Last quarter, Latin America took only two securitizations abroad. Brazil's and Mexico's domestic markets, meanwhile, cemented their reputations as the region's true magnets of activity.

But let's give the cross-border its due. Foreign issuance from the region has always waxed and waned, and there are interesting stories behind and beyond the so-far skimpy numbers.

One is that existing asset deals have eased into their third year of recovery. Both transactions that came out in the first quarter were backed by mortgages, an asset class anathemized during the Argentine defaults of 2002. Su Casita, one of the Mexican originators that will be popping into foreign markets now and then to sate their ravenous appetite for funding, issued a local currency tranche on top of a dollar one.

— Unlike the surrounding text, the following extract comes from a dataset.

Relaxed point defects in ScAl (P4)

Each is one defect in a periodic cell, named by the atoms that it adds and removes. Nearby atoms may have rearranged, and its site needn't be the most stable one. Unless it was free, the lattice is the bulk crystal's, which may come from another functional.

One Sc vacancy (Al52Sc51, net moment 4.1 μB), relaxed in r2SCAN:
103
Lattice="0 11.953 -7.0462 11.953 0 -7.0462 0 -11.953 -7.0462" pbc="T T T"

But the post-Argentina existing asset deals are still in diapers, and as anyone knows, toddlers will stumble and fall. In January, Metrofinanciera bought back what was left of a $210 million deal backed by construction bridge loans, dissatisfied with the amount of excess cash flowing from the structure back to the company.

On the future flow side, there was indeed nothing. And nothing is what we're likely to get from one former font of liquidity: Brazilian exporters. They're not going to bother with a structured finance deal when other forms of funding are so easy to tap and cash flows so generous. If there's anything related to future flows in the cards, it'll come from a smaller country, like one in Central America or Peru.

In step with their exporting brethren, Brazilian banks have recently been enjoying access to financing alternatives that are more economical than securitization. What's different is that they've also been tapping their diversified payment rights, but doing it quietly. The word is that they've been replacing wrapped deals with unwrapped ones.

"What was triple-A pricing a few years ago is now triple-B, so they save the cost of the wrap," one market source says.

Naturally, that's trimmed monoline exposure in Brazil. And with the domestic market not yet up to snuff for most monolines, that exposure isn't heading back up anytime soon.